Dataclass single reference to created field

Jeremy-Code-F · November 18, 2022, 4:14pm

Hi,

I’m not sure if this is a bug or intentional behavior, but I stubbed my toe on this in some production code and wanted to see if there was a better way to address it.

I have a dataclass class that should have a property that is an instance of another class

@dataclass
class FirstClass:
    second_class: SecondClass = SecondClass()

I would expect every instance of FirstClass to have it’s own instance of SecondClass here, what actually ends up happening though is every instance of FirstClass shares the same instance of SecondClass

The workaround I found was to create a __post_init__() that creates the instance instead

@dataclass
class FirstClass:
    # second_class: SecondClass = SecondClass()
    second_class: Optional[SecondClass] = None

    def __post_init__(self):
        self.second_class = SecondClass()

Here is some simple repro code

from dataclasses import dataclass
from typing import Optional


class SecondClass:
    def __init__(self):
        self.some_field = []

@dataclass
class FirstClass:
    second_class: SecondClass = SecondClass()


def main():
    one = FirstClass()
    two = FirstClass()

    one.second_class.some_field.append("test")

    print(one.second_class is two.second_class)
    print(len(one.second_class.some_field))
    print(len(two.second_class.some_field))

if __name__ == '__main__':
    main()

It prints out

True
1
1

Is there an expected way to do what I’m trying to accomplish here? Or is what I fell into the ‘right’ way to do it?

Thanks!

vbrozik · November 18, 2022, 5:00pm

The class body is executed just once. So there is just a single instance of SecondClass created. This single object is then assigned to the second_class field of all the FirstClass objects created.

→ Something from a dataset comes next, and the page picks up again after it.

Calculated properties

With r²SCAN, we obtain for HfMoGa6 (P4/mmm) a dNN(Ga–Ga) of 2.69 Å, a Hf–Ga nearest-neighbor distance of 2.69 Å and a Mo–Ga nearest-neighbor distance of 2.69 Å. With r²SCAN, we obtain for NbNi7Pt4 (P-1) a Ni–Pt nearest-neighbor distance of 2.51 Å, a dNN(Ni–Ni) of 2.54 Å and a Nb–Ni nearest-neighbor distance of 2.56 Å.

To have unique object per instance you have to postpone the object creation to the time FirstClass object is being created. There are multiple ways:

__init__() for usual classes
__post_init__() for dataclasses (as you did)
or more convenient: field() for dataclasses
- dataclasses — Data Classes — Python 3.11.0 documentation

from dataclasses import dataclass, field

class SecondClass:
    pass

@dataclass
class FirstClass:
    second_class: SecondClass = SecondClass()
    second_class_per_object: SecondClass = field(default_factory=SecondClass)

objects = []
for i in range(3):
    obj = FirstClass()
    print(f'{id(obj.second_class) = },  {id(obj.second_class_per_object) = }')
    objects.append(obj)  # Keep the instances to prevent memory (and ID) reuse.

id(obj.second_class) = 139988826782112,  id(obj.second_class_per_object) = 139988826839920
id(obj.second_class) = 139988826782112,  id(obj.second_class_per_object) = 139988826834400
id(obj.second_class) = 139988826782112,  id(obj.second_class_per_object) = 139988826834592

ChrisBarker-NOAA · November 19, 2022, 1:47am

Yup – using field(default_factory=... is the standard way, and well documented:

https://docs.python.org/3/library/dataclasses.html#mutable-default-values

Note that it doesn’t only apply to custom classes, but to every mutable type: lists, dicts, etc…

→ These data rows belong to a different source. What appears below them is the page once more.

Calculated properties

| Crystal | Space group | Case | Theory | Remark | Surface energy [J/m²] |
|---|---|---|---|---|---|
| orthorhombic In4GaP4As | Imm2, #44 | (100)-oriented surface, t_film = 4.1 Å | r2SCAN meta-GGA | - | 0.57 |
| vacancy-ordered double perovskite Rb2ZrCl6 | Fm-3m, #225 | (111)-oriented surface, t_film = 17.5 Å | HSE06 hybrid DFT | - | 0.05 |
| tetragonal Mg2ZrRh | I4/mmm, #139 | (100)-oriented surface, t_film = 6.4 Å | r2SCAN meta-GGA | - | 1.31 |
| Pd3Bi | Pmma | (100) surface, 16.4 Å film | MACE-MPA-0 (machine-learned potential) | - | 0.90 |
| tetragonal FeCoPt | I4mm, #107 | (110)-oriented surface, t_film = 3.8 Å | PBEsol+SOC | - | 2.44 |
| elpasolite-type Cs2NaAlF6 | - | (110)-oriented surface, t_film = 6.1 Å | DFT (PBEsol) | - | 0.36 |
| Ba3Ag4Sn2 | C2/m | (001) surface, 9.3 Å film | r²SCAN+SOC | doubtful: it includes the strain energy of another functional's geometry | 0.50 |
| trigonal NiCu2 | P-3m1, #164 | (0001)-oriented surface, t_film = 12.2 Å | HSE06 hybrid DFT | doubtful: it includes the strain energy of another functional's geometry | 1.37 |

Also: to help avoid these errors, " the dataclass() decorator will raise a TypeError if it detects an unhashable default parameter."

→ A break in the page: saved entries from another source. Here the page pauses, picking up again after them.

{"formula": "α-V₂Zn₂O₇", "sg": "C2/c", "xc": "r²SCAN", "magnetization M [Bohr magnetons per atom]": 0.0}
{"formula": "Zr₃Rh₂In₂ intermetallic", "sg": "I4/mmm", "xc": "PBEsol", "cell volume per atom [Å³/atom]": 19}
{"formula": "tetragonal NbLaO₄", "xc": "r²SCAN", "ΔHf [eV atom⁻¹]": -3.4}
{"formula": "Ni₃PdSi₄ (nickel palladium silicide)", "sg": "P2₁/m", "xc": "r²SCAN", "cell volume per atom [Å³/atom]": 13}
{"formula": "Pd7Tl", "sg": "P4/mmm", "case": "(112) surface", "xc": "r²SCAN", "adsorption energy of intact H₂O (r²SCAN) [eV]": -0.37}
{"formula": "LiCu₅Pt₆O₁₂ (lithium copper platinum oxide)", "sg": "P2/m", "case": "(013) face, slab: large", "xc": "r²SCAN", "r2SCAN Ead(H₂O) [eV]": -1.38, "r2SCAN Ead(NH₃) [eV]": -2.08, "r2SCAN adsorption energy difference (H₂O minus NH₃) [eV]": 0.70}
{"formula": "PrClF2", "sg": "P21/m", "xc": "r2SCAN+rVV10", "bulk modulus B [GPa]": 52}
{"formula": "NaPaF₆ (sodium protactinium fluoride)", "sg": "P4₂/m", "xc": "r2SCAN+rVV10", "shear modulus [GPa]": 23, "elastic modulus (E) [GPa]": 60}
{"formula": "BiI₃O₉", "sg": "P2₁/c", "xc": "r²SCAN", "EST (hole) [eV]": 0.54, "ε_STH − ε_VBM [eV]": 1.97}
{"formula": "CuRh₂Te₄ (copper rhodium telluride)", "sg": "Fd-3m", "xc": "r2SCAN+rVV10", "weighted surface energy γ̄ (Wulff shape) [J/m2]": 0.88, "flatness of the equilibrium crystal shape": 1, "elongation of the Wulff shape": 1, "ECS sphericity": 0.98, "ΔEf (5 nm particle) [eV atom⁻¹]": -0.234}
{"formula": "AgZn2BSe4", "sg": "I-42m", "xc": "r²SCAN", "calculated Eg^dir [eV]": 1.80}
{"formula": "scheelite-type HfGeO₄", "case": "Cu interstitial (Cuᵢ)", "xc": "the study of a defect (r2SCAN, against HSE06's band edges)", "formation energy of the defect with the Fermi level at mid-gap, under growth conditions that favour it [eV]": 4.05, "E_f(Cu_i) at EF = E_VBM + Eg/2 with μ_Cu at its elemental value [eV]": 4.05}
{"formula": "CaCl₂ (calcium chloride)", "sg": "Pa-3", "xc": "HSE06", "calculated Eg^dir [eV]": 6.89, "experiment": "CaCl2 (Pnnm): band gap 10.5 eV (single crystal, XPS and quantum yield)"}
{"formula": "La₆TcO₁₂ (lanthanum technetium oxide)", "sg": "R-3", "xc": "r²SCAN", "cell volume per atom [Å³/atom]": 16}
{"formula": "LuLaCaO₂F₄", "sg": "P3m1", "xc": "r²SCAN", "density [g/cc]": 6.15, "E_coh per atom [eV atom⁻¹]": 6.28}
{"formula": "w-BAs", "xc": "r2SCAN+rVV10", "density [g/cc]": 5.24, "formation energy ΔEcp relative to the most competing phases [meV atom⁻¹]": 18, "E_coh per atom [eV atom⁻¹]": 4.79, "experiment": "BAs (F-43m): density 5.22 g/cm³"}
{"formula": "PuGeO4", "sg": "I41/a", "xc": "r2SCAN+U", "shear modulus [GPa]": 75, "elastic modulus (E) [GPa]": 199}
{"formula": "SnTaZr₂YC₃(10-12) slab", "sg": "P6₃mc", "xc": "r²SCAN", "E_surf [J/m2]": 1.9}
{"formula": "chalcopyrite InLiSe₂", "xc": "r²SCAN", "bulk modulus B [GPa]": 34}
{"formula": "HfSnO₃ (hafnium tin oxide)", "sg": "R-3", "xc": "r²SCAN", "cell volume per atom [Å³/atom]": 18}
{"formula": "ZrBiBaKO₆", "sg": "F-43m", "xc": "PBEsol", "shear modulus [GPa]": 89, "elastic modulus (E) [GPa]": 221}
{"formula": "SrAs₂O₆", "sg": "P-31m", "xc": "HSE06", "magnetization M [Bohr magnetons per atom]": 0.0}
{"formula": "Li4HgGe2O7", "sg": "Cc", "xc": "r²SCAN", "calculated bandgap [eV]": 2.6}
{"formula": "SnGeO₄", "sg": "Pbcn", "xc": "r²SCAN", "cell volume per atom [Å³/atom]": 11}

Perhaps your custom class was hashable?

I have proposed that the dataclass decorator automatically add a default factory if you set a default to a Callable – I think that would be nifty, the field() call is so much busier – yes, you could want the Callable itself as a value – but I think that’s far less common, so you could use a custom field in that case.

However backward compatibility issue probably make this a no go.